Ducati produced a celebratory, ultra-sleek Pikes Peak edition of the Multi back in 2011. And we’ve been treated to an updated model for 2016, which uses the 2015 Multistrada 1200S as a donor bike. It comes complete with carbon-fibre goodies, fresh racing livery, Termignoni silencer, new three-spoke wheels, new DVT engine and most importantly, it swaps the semi-active Skyhook suspension for fully adjustable conventional Öhlins.

The Multistrada is billed as a versatile machine, its very name translated is ‘Many Roads’, hinting at how it can tackle everything. And now with exquisite, top-spec Öhlins and carbon trinkets, the Pikes Peak edition promises to be the sportiest Multi in the range, too, all in honour of the USA’s toughest test. So it makes sense to put it through our own, gruelling UK test on British roads.

Our band of MCN test riders spent a week with the Peak, putting it through its paces on track, attacking the UK’s biggest hill climb, camping on a Peak District adventure and enduring a dirty commute, covering more miles in a week than most Pikes Peak models do in a year. Have that, America.  

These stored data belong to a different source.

# Phonons of AlBr3 in DFT: AlCrGaAgBr8O

Calculated with VASP (r²SCAN+rVV10) and phonopy.

## The displacements

| Run | Atom | Displacement (Å) | Energy above the undisplaced cell (meV) | Restoring force over displacement (eV/Å²) | Electronic steps |
| --- | --- | --- | --- | --- | --- |
| 1 | Al 1 | −0.0134 −0.0098 −0.0112 | 1.67 | 8.160 | 13 |
| 2 | Al 1 | −0.0161 0.0000 0.0119 | 1.63 | 8.162 | 13 |
| 3 | Br 11 | −0.0134 −0.0098 −0.0112 | 0.85 | 7.089 | 13 |
| 4 | Br 11 | −0.0161 0.0000 0.0119 | 0.05 | 2.496 | 13 |
| 5 | Br 16 | −0.0161 0.0000 0.0119 | 0.54 | 7.166 | 13 |
| 6 | Br 16 | 0.0000 0.0200 0.0000 | 0.55 | 4.869 | 13 |
| 7 | Br 16 | −0.0134 −0.0098 −0.0112 | 1.23 | 6.291 | 13 |
| 8 | Al 1 | 0.0134 0.0098 0.0112 | 1.58 | 8.116 | 13 |
| 9 | Br 11 | 0.0134 0.0098 0.0112 | 1.92 | 6.737 | 13 |
| 10 | Br 11 | 0.0161 0.0000 −0.0119 | 0.95 | 2.495 | 13 |
| 11 | Br 16 | 0.0161 0.0000 −0.0119 | 2.24 | 6.751 | 13 |
| 12 | Br 16 | 0.0000 −0.0200 0.0000 | 1.38 | 4.766 | 13 |
| 13 | Br 16 | 0.0134 0.0098 0.0112 | 1.35 | 6.639 | 13 |
| 14 | Al 1 | 0.0161 0.0000 −0.0119 | 1.63 | 8.163 | 13 |

## The run that the report quotes

```
DAV:   7    -0.508088680822E+03    0.81301E-04   -0.31612E-05   376   0.127E-02    0.242E-02
DAV:   8    -0.508088768156E+03   -0.87334E-04   -0.17599E-05   336   0.103E-02    0.802E-02
DAV:   9    -0.508088736052E+03    0.32105E-04   -0.18556E-06   224   0.328E-03    0.230E-02
DAV:  10    -0.508088731919E+03    0.41329E-05   -0.19785E-07   200   0.127E-03    0.200E-02
DAV:  11    -0.508088722462E+03    0.94572E-05   -0.85831E-08   192   0.757E-04    0.516E-03
DAV:  12    -0.508088720412E+03    0.20498E-05   -0.19858E-08   192   0.357E-04    0.226E-03
DAV:  13    -0.508088719823E+03    0.58854E-06   -0.60302E-09   192   0.202E-04
   1 F= -.50808872E+03 E0= -.50808872E+03  d E =-.711046E-14
```

```
  FREE ENERGIE OF THE ION-ELECTRON SYSTEM (eV)
  ---------------------------------------------------
  free  energy   TOTEN  =      -508.08871982 eV

  energy  without entropy=     -508.08871982  energy(sigma->0) =     -508.08871982
 POSITION                                       TOTAL-FORCE (eV/Angst)
 -----------------------------------------------------------------------------------
    -12.64218     -1.82567     -0.00412        -0.133640      0.004967      0.093881
     -9.49367      3.65281      0.00586         0.002031      0.002403      0.004140
     -6.32912     -1.82567      0.00390         0.005186      0.006138     -0.000949
     -3.16456      3.65281      0.00195         0.005157      0.002799     -0.000947
      0.00000      9.13130      0.00000         0.002017      0.006520      0.004111
    -12.65823      1.82567      0.00781        -0.002313     -0.004548      0.004236
     -9.49367      7.30416      0.00586         0.016093     -0.029435      0.021782
     -6.32912      1.82567      0.00390        -0.000180     -0.005313      0.000340
     -3.16456      7.30416      0.00195        -0.000178     -0.003622      0.000343
      0.00000      1.82567      0.00000         0.015948      0.020203      0.021523
     -6.53648      5.47849     -4.76511        -0.035688     -0.004541     -0.010934
    -11.74454     -0.00000      1.45333        -0.029251     -0.001234     -0.016341
     -8.57999      5.47849      1.45138        -0.033443     -0.000690     -0.009396
     -5.41543     -0.00000      1.44942        -0.035198     -0.000611     -0.008926
     -2.25087      5.47849      1.44747        -0.034590      0.000700     -0.009139
     -7.45018      7.41739     -1.42687        -0.044983      0.022366      0.023963
     -4.28562      1.93890     -1.42882        -0.039057      0.020692      0.023636
     -9.49369      7.41739      4.78961        -0.037349      0.020500      0.023204
    -13.77930     -3.53958     -1.42297        -0.027377      0.017513      0.011035
    -10.61474      1.93890     -1.42492        -0.036790      0.021818      0.021703
     -4.07825      5.47849     -1.44357         0.033773      0.000610      0.008563
     -9.28631     -0.00000      4.77487         0.035501      0.000684      0.008134
    -13.57192      0.00000     -1.43771         0.040025      0.000689      0.001644
    -10.40736      5.47849     -1.43966         0.033317      0.004604      0.006472
     -7.24280      0.00000     -1.44162         0.034397     -0.000714      0.008292
    -11.53717      3.53958      1.43858         0.038405     -0.020122     -0.024521
     -8.37261     -1.93890      1.43663         0.033798     -0.021120     -0.025830
     -5.20805      3.53958      1.43468         0.036827     -0.019937     -0.022939
     -2.04349      9.01807      1.43273         0.037019     -0.021412     -0.023684
     -6.32910     -1.93890     -4.77985         0.076814     -0.032586     -0.067286
     -7.45018      3.53958     -1.42687        -0.038135     -0.020505      0.023297
     -4.28562     -1.93890     -1.42882        -0.038330     -0.021966      0.024000
     -9.49369      3.53958      4.78961        -0.041342     -0.020775      0.021203
    -13.77930      3.53958     -1.42297        -0.036838     -0.021762      0.022552
    -10.61474     -1.93890     -1.42492         0.008341     -0.009561     -0.025196
    -11.53717      7.41739      1.43858         0.047547      0.024957     -0.036526
     -8.37261      1.93890      1.43663         0.037828      0.021406     -0.023792
     -5.20805      7.41739      1.43468         0.036088      0.021221     -0.023318
     -2.04349      1.93890      1.43273         0.030172      0.019547     -0.023014
     -6.32910      1.93890     -4.77985         0.038397      0.020115     -0.025318
 -----------------------------------------------------------------------------------
    total drift:                               -0.000045     -0.000005      0.000049
```

## Frequencies at the wave vectors that the supercell holds, in THz

(0.200, 0.200, 0.400): 1.34 1.54 1.99 2.11 2.25 2.67 2.87 2.93 3.49 3.60 3.64 4.17 4.35 4.47 4.54 5.14 5.49 5.61 7.01 7.82 8.55 10.13 10.15 10.95

(0.400, 0.400, −0.200): 1.54 1.71 1.92 2.23 2.45 2.70 2.80 2.88 3.27 3.59 3.81 3.90 4.42 4.54 4.65 5.19 5.53 5.55 6.92 8.10 8.54 9.80 10.23 10.78

Further known sources of error: the phonons' missing dipole–dipole term.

Commute: Windsor to Peterborough

My mind wanders. I’ve been on a continuous stretch of grey road for a hundred miles, sharing it with car drivers battling tiredness on their boring traffic-heavy commute. I can’t stand it any longer, my mind peels away, and my front wheel follows. I miss the exit for work. I miss the next four, too.

Flat tarmac crumbles into gravel, then stone and finally mud before I realise I’m at the foot of a long trail. I whip out the rubber pegs and flick this bad boy into ‘Enduro’ mode. As I stand on the pegs it’s like my helmet is filled with a sudden rush of cold air blended with caffeine.

The Scorpion Trail rear tyre flicks left and right, spinning up when mud tickles the tread, traction control and ABS are nowhere to be seen. Instead, it slithers purposefully like a snake chasing a baby iguana. Enduro mode knocks 60bhp off, calming it down ever so slightly. Its torquey and tractable power delivery and finely honed Öhlins make it a blast.

I reach the end of my fourth trail, hot and sweating, take a rest and catch a glimpse of the clock. I’m pretty late, but… just one more!